WHAT TO PRODUCE >>
What do the entries below say? Restate them word for word.

= = = = =

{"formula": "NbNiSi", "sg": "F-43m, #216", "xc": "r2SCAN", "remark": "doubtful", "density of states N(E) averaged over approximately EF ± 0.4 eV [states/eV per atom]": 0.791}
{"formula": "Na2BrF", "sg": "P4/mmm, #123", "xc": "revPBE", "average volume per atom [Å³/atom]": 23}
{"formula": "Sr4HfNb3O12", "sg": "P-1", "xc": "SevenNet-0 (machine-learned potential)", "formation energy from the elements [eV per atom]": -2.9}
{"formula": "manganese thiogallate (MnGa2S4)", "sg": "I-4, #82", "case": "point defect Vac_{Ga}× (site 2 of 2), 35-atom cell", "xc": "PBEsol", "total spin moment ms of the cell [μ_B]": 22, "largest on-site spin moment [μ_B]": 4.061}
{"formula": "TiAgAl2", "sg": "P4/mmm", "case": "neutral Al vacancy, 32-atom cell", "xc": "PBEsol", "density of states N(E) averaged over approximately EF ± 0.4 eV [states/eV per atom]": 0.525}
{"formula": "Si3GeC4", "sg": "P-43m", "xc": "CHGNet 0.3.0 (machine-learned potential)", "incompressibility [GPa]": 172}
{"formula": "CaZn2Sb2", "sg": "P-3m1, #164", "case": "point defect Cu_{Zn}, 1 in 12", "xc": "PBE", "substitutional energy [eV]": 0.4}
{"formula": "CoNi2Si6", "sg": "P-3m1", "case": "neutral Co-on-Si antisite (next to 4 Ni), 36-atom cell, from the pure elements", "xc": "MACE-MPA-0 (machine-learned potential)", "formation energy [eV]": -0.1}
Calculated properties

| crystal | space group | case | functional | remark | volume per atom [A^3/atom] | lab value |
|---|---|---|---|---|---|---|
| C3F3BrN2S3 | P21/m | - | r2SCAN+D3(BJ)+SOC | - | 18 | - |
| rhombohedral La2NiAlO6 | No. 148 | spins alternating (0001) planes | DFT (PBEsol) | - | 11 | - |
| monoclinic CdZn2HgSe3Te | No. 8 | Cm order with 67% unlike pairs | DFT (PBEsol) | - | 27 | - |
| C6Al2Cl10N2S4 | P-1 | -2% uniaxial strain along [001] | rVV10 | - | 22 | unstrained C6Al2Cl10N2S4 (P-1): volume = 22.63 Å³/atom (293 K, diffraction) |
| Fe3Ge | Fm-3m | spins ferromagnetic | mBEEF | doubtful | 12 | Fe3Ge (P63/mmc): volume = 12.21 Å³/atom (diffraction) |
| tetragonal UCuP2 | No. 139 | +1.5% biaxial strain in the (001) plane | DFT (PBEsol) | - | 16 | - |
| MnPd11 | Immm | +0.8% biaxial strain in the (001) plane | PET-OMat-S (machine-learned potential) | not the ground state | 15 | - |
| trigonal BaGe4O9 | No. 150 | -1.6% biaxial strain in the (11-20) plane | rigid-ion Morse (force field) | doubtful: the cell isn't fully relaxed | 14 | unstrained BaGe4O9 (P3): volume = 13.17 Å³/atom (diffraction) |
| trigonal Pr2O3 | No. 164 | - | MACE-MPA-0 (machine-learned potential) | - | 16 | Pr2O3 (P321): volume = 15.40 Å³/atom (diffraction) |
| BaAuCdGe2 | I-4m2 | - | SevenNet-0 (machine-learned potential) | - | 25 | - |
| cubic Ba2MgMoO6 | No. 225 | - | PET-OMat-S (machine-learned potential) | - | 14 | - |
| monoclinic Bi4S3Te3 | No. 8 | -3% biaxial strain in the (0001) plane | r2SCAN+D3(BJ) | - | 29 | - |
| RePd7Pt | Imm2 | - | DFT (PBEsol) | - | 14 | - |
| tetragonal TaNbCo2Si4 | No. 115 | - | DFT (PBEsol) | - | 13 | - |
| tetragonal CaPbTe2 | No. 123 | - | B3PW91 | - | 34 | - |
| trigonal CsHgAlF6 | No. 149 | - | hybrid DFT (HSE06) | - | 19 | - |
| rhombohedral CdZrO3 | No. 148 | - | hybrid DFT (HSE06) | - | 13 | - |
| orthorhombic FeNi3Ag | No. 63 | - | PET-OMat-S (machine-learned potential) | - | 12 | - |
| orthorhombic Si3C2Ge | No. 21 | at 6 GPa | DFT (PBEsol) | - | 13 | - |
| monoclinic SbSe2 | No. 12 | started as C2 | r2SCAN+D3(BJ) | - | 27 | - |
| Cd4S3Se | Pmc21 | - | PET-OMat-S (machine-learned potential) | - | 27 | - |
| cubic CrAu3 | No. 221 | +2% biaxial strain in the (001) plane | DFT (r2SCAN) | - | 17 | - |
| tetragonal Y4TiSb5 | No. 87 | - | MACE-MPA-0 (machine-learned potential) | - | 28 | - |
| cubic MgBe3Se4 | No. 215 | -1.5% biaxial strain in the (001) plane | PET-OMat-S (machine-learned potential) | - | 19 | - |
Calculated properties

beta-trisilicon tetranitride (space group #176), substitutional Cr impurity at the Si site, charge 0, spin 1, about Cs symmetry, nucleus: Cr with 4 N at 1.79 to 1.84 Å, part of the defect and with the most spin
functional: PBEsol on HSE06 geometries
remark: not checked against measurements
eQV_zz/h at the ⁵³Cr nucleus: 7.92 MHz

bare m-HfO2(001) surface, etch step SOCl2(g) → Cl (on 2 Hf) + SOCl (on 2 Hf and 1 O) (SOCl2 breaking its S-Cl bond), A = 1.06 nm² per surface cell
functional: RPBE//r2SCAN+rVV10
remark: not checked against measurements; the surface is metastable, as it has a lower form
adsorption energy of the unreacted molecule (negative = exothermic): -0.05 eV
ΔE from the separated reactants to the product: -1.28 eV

= = = = =

RESPONSE TO THIS EXERCISE >>
{"formula": "NbNiSi", "sg": "F-43m, #216", "xc": "r2SCAN", "remark": "doubtful", "density of states N(E) averaged over approximately EF ± 0.4 eV [states/eV per atom]": 0.791}
{"formula": "Na2BrF", "sg": "P4/mmm, #123", "xc": "revPBE", "average volume per atom [Å³/atom]": 23}
{"formula": "Sr4HfNb3O12", "sg": "P-1", "xc": "SevenNet-0 (machine-learned potential)", "formation energy from the elements [eV per atom]": -2.9}
{"formula": "manganese thiogallate (MnGa2S4)", "sg": "I-4, #82", "case": "point defect Vac_{Ga}× (site 2 of 2), 35-atom cell", "xc": "PBEsol", "total spin moment ms of the cell [μ_B]": 22, "largest on-site spin moment [μ_B]": 4.061}
{"formula": "TiAgAl2", "sg": "P4/mmm", "case": "neutral Al vacancy, 32-atom cell", "xc": "PBEsol", "density of states N(E) averaged over approximately EF ± 0.4 eV [states/eV per atom]": 0.525}
{"formula": "Si3GeC4", "sg": "P-43m", "xc": "CHGNet 0.3.0 (machine-learned potential)", "incompressibility [GPa]": 172}
{"formula": "CaZn2Sb2", "sg": "P-3m1, #164", "case": "point defect Cu_{Zn}, 1 in 12", "xc": "PBE", "substitutional energy [eV]": 0.4}
{"formula": "CoNi2Si6", "sg": "P-3m1", "case": "neutral Co-on-Si antisite (next to 4 Ni), 36-atom cell, from the pure elements", "xc": "MACE-MPA-0 (machine-learned potential)", "formation energy [eV]": -0.1}
Calculated properties

| crystal | space group | case | functional | remark | volume per atom [A^3/atom] | lab value |
|---|---|---|---|---|---|---|
| C3F3BrN2S3 | P21/m | - | r2SCAN+D3(BJ)+SOC | - | 18 | - |
| rhombohedral La2NiAlO6 | No. 148 | spins alternating (0001) planes | DFT (PBEsol) | - | 11 | - |
| monoclinic CdZn2HgSe3Te | No. 8 | Cm order with 67% unlike pairs | DFT (PBEsol) | - | 27 | - |
| C6Al2Cl10N2S4 | P-1 | -2% uniaxial strain along [001] | rVV10 | - | 22 | unstrained C6Al2Cl10N2S4 (P-1): volume = 22.63 Å³/atom (293 K, diffraction) |
| Fe3Ge | Fm-3m | spins ferromagnetic | mBEEF | doubtful | 12 | Fe3Ge (P63/mmc): volume = 12.21 Å³/atom (diffraction) |
| tetragonal UCuP2 | No. 139 | +1.5% biaxial strain in the (001) plane | DFT (PBEsol) | - | 16 | - |
| MnPd11 | Immm | +0.8% biaxial strain in the (001) plane | PET-OMat-S (machine-learned potential) | not the ground state | 15 | - |
| trigonal BaGe4O9 | No. 150 | -1.6% biaxial strain in the (11-20) plane | rigid-ion Morse (force field) | doubtful: the cell isn't fully relaxed | 14 | unstrained BaGe4O9 (P3): volume = 13.17 Å³/atom (diffraction) |
| trigonal Pr2O3 | No. 164 | - | MACE-MPA-0 (machine-learned potential) | - | 16 | Pr2O3 (P321): volume = 15.40 Å³/atom (diffraction) |
| BaAuCdGe2 | I-4m2 | - | SevenNet-0 (machine-learned potential) | - | 25 | - |
| cubic Ba2MgMoO6 | No. 225 | - | PET-OMat-S (machine-learned potential) | - | 14 | - |
| monoclinic Bi4S3Te3 | No. 8 | -3% biaxial strain in the (0001) plane | r2SCAN+D3(BJ) | - | 29 | - |
| RePd7Pt | Imm2 | - | DFT (PBEsol) | - | 14 | - |
| tetragonal TaNbCo2Si4 | No. 115 | - | DFT (PBEsol) | - | 13 | - |
| tetragonal CaPbTe2 | No. 123 | - | B3PW91 | - | 34 | - |
| trigonal CsHgAlF6 | No. 149 | - | hybrid DFT (HSE06) | - | 19 | - |
| rhombohedral CdZrO3 | No. 148 | - | hybrid DFT (HSE06) | - | 13 | - |
| orthorhombic FeNi3Ag | No. 63 | - | PET-OMat-S (machine-learned potential) | - | 12 | - |
| orthorhombic Si3C2Ge | No. 21 | at 6 GPa | DFT (PBEsol) | - | 13 | - |
| monoclinic SbSe2 | No. 12 | started as C2 | r2SCAN+D3(BJ) | - | 27 | - |
| Cd4S3Se | Pmc21 | - | PET-OMat-S (machine-learned potential) | - | 27 | - |
| cubic CrAu3 | No. 221 | +2% biaxial strain in the (001) plane | DFT (r2SCAN) | - | 17 | - |
| tetragonal Y4TiSb5 | No. 87 | - | MACE-MPA-0 (machine-learned potential) | - | 28 | - |
| cubic MgBe3Se4 | No. 215 | -1.5% biaxial strain in the (001) plane | PET-OMat-S (machine-learned potential) | - | 19 | - |
Calculated properties

beta-trisilicon tetranitride (space group #176), substitutional Cr impurity at the Si site, charge 0, spin 1, about Cs symmetry, nucleus: Cr with 4 N at 1.79 to 1.84 Å, part of the defect and with the most spin
functional: PBEsol on HSE06 geometries
remark: not checked against measurements
eQV_zz/h at the ⁵³Cr nucleus: 7.92 MHz

bare m-HfO2(001) surface, etch step SOCl2(g) → Cl (on 2 Hf) + SOCl (on 2 Hf and 1 O) (SOCl2 breaking its S-Cl bond), A = 1.06 nm² per surface cell
functional: RPBE//r2SCAN+rVV10
remark: not checked against measurements; the surface is metastable, as it has a lower form
adsorption energy of the unreacted molecule (negative = exothermic): -0.05 eV
ΔE from the separated reactants to the product: -1.28 eV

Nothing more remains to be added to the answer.